Is it possible to have two adjacent busy nodes? Why or why not.
Question
In sequential style memory management (12.1), you start with one node accounting for all of memory. When memory is requested, a new node is created tracking the requested memory (busy) and the start and end positions of the original node are updated (free). After a request, “first-fit” says to find the first free node scanning left to right. “Best-fit” says to scan all the nodes and use the one closest to the requested size.
a) Is it possible to have two adjacent busy nodes? Why or why not.
b) Is it possible to have two adjacent free nodes? Why or why not.
c) What is the Big O of the Best-fit algorithm and why?
Summary
- Yes, it is possible to have two adjacent nodes busy in the case of both best-fit and first-fit algorithms.
- Yes, it is possible to have two adjacent nodes free in case of both best-fit and first-fit algorithms.
- The brute-force time complexity is O(n2 ), but it can be optimized to a level of O(nlogn) time complexity.
Explanation
Yes, it is possible to have two adjacent busy nodes. As in both cases of first fit and optimal fit, after any busy node, we can have free memory available enough to satisfy the new request.
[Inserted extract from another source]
0.0, 0.4305], ["Si", 0.6667, 0.1667, 0.4305], ["Si", 0.8333, 0.5, 0.4305], ["Si", 0.0, 0.8333, 0.4305], ["Si", 0.0, 0.3333, 0.4305], ["C", 1.0, 0.5, 0.417], ["C", 0.1667, 0.8333, 0.417], ["C", 0.0, 0.0, 0.417], ["C", 0.1667, 0.3333, 0.417], ["C", 0.3333, 0.6667, 0.417], ["C", 0.3333, 0.1667, 0.417], ["C", 0.5, 0.5, 0.417], ["C", 0.6667, 0.8333, 0.417], ["C", 0.5, 1.0, 0.417], ["C", 0.6667, 0.3333, 0.417], ["C", 0.8333, 0.6667, 0.417], ["C", 0.8333, 0.1667, 0.417], ["Si", 1.0, 0.5, 0.3759], ["Si", 0.1667, 0.8333, 0.3759], ["Si", 0.0, 0.0, 0.3759], ["Si", 0.1667, 0.3333, 0.3759], ["Si", 0.3333, 0.6667, 0.3759], ["Si", 0.3333, 0.1667, 0.3759], ["Si", 0.5, 0.5, 0.3759], ["Si", 0.6667, 0.8333, 0.3759], ["Si", 0.5, 1.0, 0.3759], ["Si", 0.6667, 0.3333, 0.3759], ["Si", 0.8333, 0.6667, 0.3759], ["Si", 0.8333, 0.1667, 0.3759], ["C", 0.1667, 0.6667, 0.3623], ["C", 0.3333, 0.0, 0.3623], ["C", 0.1667, 0.1667, 0.3623], ["C", 0.3333, 0.5, 0.3623], ["C", 0.5, 0.8333, 0.3623], ["C", 0.5, 0.3333, 0.3623], ["C", 0.6667, 0.6667, 0.3623], ["C", 0.8333, 0.0, 0.3623], ["C", 0.6667, 0.1667, 0.3623], ["C", 0.8333, 0.5, 0.3623], ["C", 0.0, 0.8333, 0.3623], ["C", 0.0, 0.3333, 0.3623], ["H", 0.1667, 0.6667, 0.3391], ["H", 0.3333, 0.0, 0.3391], ["H", 0.1667, 0.1667, 0.3391], ["H", 0.3333, 0.5, 0.3391], ["H", 0.5, 0.8333, 0.3391], ["H", 0.5, 0.3333, 0.3391], ["H", 0.6667, 0.6667, 0.3391], ["H", 0.8333, 0.0, 0.3391], ["H", 0.6667, 0.1667, 0.3391], ["H", 0.8333, 0.5, 0.3391], ["H", 0.0, 0.8333, 0.3391], ["H", 0.0, 0.3333, 0.3391], ["Si", 0.0038, 0.5025, 0.9977], ["Si", 0.1641, 0.8294, 0.9996], ["Si", 0.9983, 0.9917, 0.9991], ["Si", 0.1708, 0.3304, 0.9989], ["Si", 0.3472, 0.6665, 0.9975], ["Si", 0.3352, 0.1633, 0.0015], ["Si", 0.5012, 0.4928, 0.0006], ["Si", 0.6688, 0.835, 0.0005], ["Si", 0.509, 0.0072, 0.9988], ["Si", 0.6667, 0.3346, 0.0004], ["Si", 0.8299, 0.6633, 0.0046], ["Si", 0.8336, 0.1686, 0.0001], ["C", 0.1742, 0.6664, 0.011], ["C", 0.3346, 0.9958, 0.0124], ["C", 0.1653, 0.1615, 0.0128], ["C", 0.3356, 0.4971, 0.0129], ["C", 0.5031, 0.8366, 0.013], ["C", 0.5001, 0.3294, 0.0151], ["C", 0.6634, 0.6649, 0.0145], ["C", 0.8366, 0.0015, 0.0126], ["C", 0.6706, 0.1701, 0.0144], ["C", 0.8365, 0.4991, 0.014], ["C", 0.0002, 0.8307, 0.0151], ["C", 0.0037, 0.3343, 0.0123], ["Si", 0.1685, 0.6665, 0.0535], ["Si", 0.3337, 0.9987, 0.0542], ["Si", 0.1657, 0.1655, 0.0543], ["Si", 0.3335, 0.4994, 0.0542], ["Si", 0.4999, 0.834, 0.0541], ["Si", 0.5, 0.3326, 0.0552], ["Si", 0.665, 0.6661, 0.0551], ["Si", 0.8341, 0.0006, 0.0543], ["Si", 0.6673, 0.1673, 0.0548], ["Si", 0.8343, 0.499, 0.0548], ["Si", 0.0005, 0.8335, 0.0553], ["Si", 0.0007, 0.3338, 0.054], ["C", 0.1667, 0.5, 0.0681], ["C", 0.3333, 0.8333, 0.0681], ["C", 0.1667, 1.0, 0.0681], ["C", 0.3333, 0.3333, 0.0681], ["C", 0.5, 0.6667, 0.0681], ["C", 0.5, 0.1667, 0.0681], ["C", 0.6667, 0.5, 0.0681], ["C", 0.8333, 0.8333, 0.0681], ["C", 0.6667, 1.0, 0.0681], ["C", 0.8333, 0.3333, 0.0681], ["C", 0.0, 0.6667, 0.0681], ["C", 0.0, 0.1667, 0.0681], ["Si", 0.1667, 0.5, 0.1092], ["Si", 0.3333, 0.8333, 0.1092], ["Si", 0.1667, 1.0, 0.1092], ["Si", 0.3333, 0.3333, 0.1092], ["Si", 0.5, 0.6667, 0.1092], ["Si", 0.5, 0.1667, 0.1092], ["Si", 0.6667, 0.5, 0.1092], ["Si", 0.8333, 0.8333, 0.1092], ["Si", 0.6667, 1.0, 0.1092], ["Si", 0.8333, 0.3333, 0.1092], ["Si", 0.0, 0.6667, 0.1092], ["Si", 0.0, 0.1667, 0.1092], ["C", 0.1667, 0.6667, 0.1229], ["C", 0.3333, 0.0, 0.1229], ["C", 0.1667, 0.1667, 0.1229], ["C", 0.3333, 0.5, 0.1229], ["C", 0.5, 0.8333, 0.1229], ["C", 0.5, 0.3333, 0.1229], ["C", 0.6667, 0.6667, 0.1229], ["C", 0.8333, 0.0, 0.1229], ["C", 0.6667, 0.1667, 0.1229], ["C", 0.8333, 0.5, 0.1229], ["C", 0.0, 0.8333, 0.1229], ["C", 0.0, 0.3333, 0.1229], ["Si", 0.1667, 0.6667, 0.1638], ["Si", 0.3333, 0.0, 0.1638], ["Si", 0.1667, 0.1667, 0.1638], ["Si", 0.3333, 0.5, 0.1638], ["Si", 0.5, 0.8333, 0.1638], ["Si", 0.5, 0.3333, 0.1638], ["Si", 0.6667, 0.6667, 0.1638], ["Si", 0.8333, 0.0, 0.1638], ["Si", 0.6667, 0.1667, 0.1638], ["Si", 0.8333, 0.5, 0.1638], ["Si", 0.0, 0.8333, 0.1638], ["Si", 0.0, 0.3333, 0.1638], ["C", 1.0, 0.5, 0.1774], ["C", 0.1667, 0.8333, 0.1774], ["C", 0.0, 0.0, 0.1774], ["C", 0.1667, 0.3333, 0.1774], ["C", 0.3333, 0.6667, 0.1774], ["C", 0.3333, 0.1667, 0.1774], ["C", 0.5, 0.5, 0.1774], ["C", 0.6667, 0.8333, 0.1774], ["C", 0.5, 1.0, 0.1774], ["C", 0.6667, 0.3333, 0.1774], ["C", 0.8333, 0.6667, 0.1774], ["C", 0.8333, 0.1667, 0.1774], ["Si", 1.0, 0.5, 0.2184], ["Si", 0.1667, 0.8333, 0.2184], ["Si", 0.0, 0.0, 0.2184], ["Si", 0.1667, 0.3333, 0.2184], ["Si", 0.3333, 0.6667, 0.2184], ["Si", 0.3333, 0.1667, 0.2184], ["Si", 0.5, 0.5, 0.2184], ["Si", 0.6667, 0.8333, 0.2184], ["Si", 0.5, 1.0, 0.2184], ["Si", 0.6667, 0.3333, 0.2184], ["Si", 0.8333, 0.6667, 0.2184], ["Si", 0.8333, 0.1667, 0.2184], ["C", 0.1667, 0.6667, 0.2321], ["C", 0.3333, 0.0, 0.2321], ["C", 0.1667, 0.1667, 0.2321], ["C", 0.3333, 0.5, 0.2321], ["C", 0.5, 0.8333, 0.2321], ["C", 0.5, 0.3333, 0.2321], ["C", 0.6667, 0.6667, 0.2321], ["C", 0.8333, 0.0, 0.2321], ["C", 0.6667, 0.1667, 0.2321], ["C", 0.8333, 0.5, 0.2321], ["C", 0.0, 0.8333, 0.2321], ["C", 0.0, 0.3333, 0.2321], ["H", 0.1667, 0.6667, 0.2553], ["H", 0.3333, 0.0, 0.2553], ["H", 0.1667, 0.1667, 0.2553], ["H", 0.3333, 0.5, 0.2553], ["H", 0.5, 0.8333, 0.2553], ["H", 0.5, 0.3333, 0.2553], ["H", 0.6667, 0.6667, 0.2553], ["H", 0.8333, 0.0, 0.2553], ["H", 0.6667, 0.1667, 0.2553], ["H", 0.8333, 0.5, 0.2553], ["H", 0.0, 0.8333, 0.2553], ["H", 0.0, 0.3333, 0.2553], ["O", 0.2299, 0.7717, 0.9066], ["Ta", 0.2229, 0.5646, 0.8005], ["Si", 0.0409, 0.7138, 0.7061], ["O", 0.5102, 0.8488, 0.8626], ["Ta", 0.7946, 0.3481, 0.7413], ["O", 0.6414, 0.9367, 0.7792], ["O", 0.3343, 0.1606, 0.966], ["O", 0.6499, 0.9737, 0.6767], ["O", 0.3338, 0.6667, 0.6311], ["O", 0.1427, 0.1853, 0.8138], ["N", 0.7775, 0.5044, 0.8193], ["O", 0.8264, 0.9777, 0.828], ["O", 0.4178, 0.7442, 0.8051], ["N", 0.5219, 0.1058, 0.9085], ["N", 0.334, 0.1975, 0.6344], ["Ta", 0.949, 0.3352, 0.8763], ["O", 0.1161, 0.8027, 0.6318], ["N", 0.483, 0.2112, 0.7986], ["Ta", 0.4042, 0.1866, 0.8825], ["O", 0.2724, 0.4668, 0.8289], ["N", 0.9363, 0.5999, 0.679], ["N", 0.9262, 0.0902, 0.7729], ["N", 0.9853, 0.4818, 0.7391], ["Ta", 0.0433, 0.6152, 0.9104], ["Ta", 0.1655, 0.2354, 0.7671], ["N", 0.514, 0.8844, 0.7232], ["N", 0.3707, 0.3247, 0.7544], ["Ta", 0.634, 0.8083, 0.7038], ["Si", 0.4946, 0.2644, 0.6537], ["Si", 0.6485, 0.5805, 0.6519], ["O", 0.3466, 0.9306, 0.7685], ["O", 0.574, 0.2712, 0.8562], ["Si", 0.983, 0.7468, 0.6546], ["O", 0.8445, 0.2194, 0.9108], ["O", 0.074, 0.2712, 0.8622], ["Ta", 0.325, 0.2858, 0.939], ["O", 0.1245, 0.8149, 0.9644], ["Si", 0.1596, 0.5594, 0.7294], ["O", 0.5055, 0.4713, 0.9653], ["Ta", 0.3767, 0.1274, 0.7667], ["O", 0.3914, 0.6649, 0.9628], ["Si", 0.9461, 0.5925, 0.8372], ["O", 0.1861, 0.4436, 0.7098], ["O", 0.8327, 0.185, 0.9637], ["O", 0.9835, 0.9517, 0.9634], ["Ta", 0.4388, 0.829, 0.7616], ["O", 0.7543, 0.1318, 0.7345], ["Ta", 0.8117, 0.4072, 0.661], ["N", 0.0087, 0.4996, 0.9597], ["Ta", 0.013, 0.9433, 0.7212], ["O", 0.825, 0.6675, 0.9687], ["O", 0.6768, 0.8645, 0.6283], ["Ta", 0.6746, 0.2032, 0.9371], ["O", 0.6159, 0.0567, 0.825], ["O", 0.6344, 0.6934, 0.6732], ["O", 0.5043, 0.3692, 0.9142], ["O", 0.5443, 0.6255, 0.7276], ["Si", 0.9732, 0.8003, 0.9513], ["O", 0.0814, 0.6015, 0.8161], ["O", 0.3341, 0.995, 0.8687], ["O", 0.5442, 0.0446, 0.9643], ["Ta", 0.963, 0.9863, 0.801], ["Si", 0.2091, 0.3012, 0.8412], ["N", 0.8126, 0.1683, 0.6333], ["Si", 0.164, 0.1821, 0.6414], ["O", 0.1254, 0.3813, 0.7815], ["N", 0.9181, 0.6969, 0.9208], ["N", 0.2787, 0.6297, 0.7582], ["O", 0.6367, 0.3111, 0.6296], ["Ta", 0.5936, 0.0948, 0.7031], ["N", 0.8219, 0.8968, 0.7183], ["Ta", 0.5156, 0.4392, 0.7244], ["O", 0.0013, 0.7695, 0.7365], ["Ta", 0.6639, 0.2759, 0.8207], ["O", 0.6108, 0.6498, 0.9258], ["N", 0.6684, 0.3482, 0.9632], ["N", 0.8194, 0.6679, 0.6346], ["N", 0.0961, 0.453, 0.9079], ["O", 0.6699, 0.8405, 0.9653], ["Si", 0.672, 0.0057, 0.6411], ["O", 0.5209, 0.9951, 0.6293], ["O", 0.5116, 0.8348, 0.9195], ["O", 0.035, 0.0273, 0.6288], ["Si", 0.5432, 0.7385, 0.9423], ["O", 0.7633, 0.408, 0.9144], ["Si", 0.7731, 0.1048, 0.7694], ["O", 0.1074, 0.1778, 0.7257], ["O", 0.1865, 0.7016, 0.7101], ["O", 0.1668, 0.3221, 0.6275], ["N", 0.7663, 0.288, 0.6954], ["O", 0.5203, 0.5142, 0.6283], ["Ta", 0.4245, 0.908, 0.8928], ["O", 0.8353, 0.2918, 0.8434], ["O", 0.9547, 0.4719, 0.6305], ["N", 0.1524, 0.0429, 0.7697], ["Ta", 0.6094, 0.8805, 0.8268], ["O", 0.4872, 0.1354, 0.6748], ["N", 0.6149, 0.428, 0.673], ["Ta", 0.6872, 0.5126, 0.9351], ["O", 0.3597, 0.3438, 0.6961], ["O", 0.3306, 0.2791, 0.8561], ["Si", 0.7811, 0.673, 0.8192], ["O", 0.9374, 0.7443, 0.8392], ["O", 0.8552, 0.787, 0.7909], ["Si", 0.1919, 0.3012, 0.7], ["O", 0.1111, 0.1901, 0.674], ["N", 0.7663, 0.2538, 0.7805], ["O", 0.6491, 0.7014, 0.8275], ["N", 0.2441, 0.1577, 0.9092], ["O", 0.6873, 0.4525, 0.7385], ["N", 0.0496, 0.8666, 0.6856], ["Ta", 0.0206, 0.346, 0.9425], ["N", 0.1737, 0.3215, 0.9607], ["O", 0.5081, 0.1595, 0.7331], ["N", 0.982, 0.5433, 0.8704]]}, "definitions": "The barrier for holes is the channel's valence edge less the insulator's, and that for electrons is the insulator's conduction edge less the channel's. By our own rule, the glass's valence edge passes over one filled level for every 20 anions, which in oxides usually puts it 0.2 to 0.7 eV under the highest, and with nitrogen can put it further. Its conduction edge passes over up to as many empty levels that are spread over fewer than ten atoms.", "run_times": ["r²SCAN and HSE06 on the channel's crystal (8 atoms): 8 s on 16 vCPUs (Intel Xeon).", "melt, quench and vibrations of the glass with PET-MAD, 6 runs (105 atoms): 1,956 to 2,543 s each on 4 vCPUs (AMD EPYC).", "r²SCAN relaxation of the glass in the DFT code, 6 runs (105 atoms): 209 to 774 s each on 16 vCPUs (Intel Xeon).", "levels of the glass in the DFT code, once with HSE06 and twice with dielectric-dependent PBE0, 6 runs (105 atoms): 257 to 499 s each on 16 vCPUs (Intel Xeon).", "melt and quench of the insulator on the channel with PET-MAD, 10 runs (283 atoms): 594 to 4,422 s each on 16 vCPUs (AMD EPYC, Intel Xeon).", "r²SCAN relaxation of the stack in the DFT code, 10 runs (379 atoms): 228 to 555 s each on 16 vCPUs (Intel Xeon)."]}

In the beginning, also all the busy nodes will be adjacent, as there will be no fragmentation.
Yes, it’s possible to have two adjacent free nodes, as they track if the memory is free, so even if some memory is freed adjacent to a free node, that every node can be updated to represent a whole bigger node of free memory.
For optimal fit, we have O(N) as we need to scan all the nodes until the last to find the best fit for the requirement.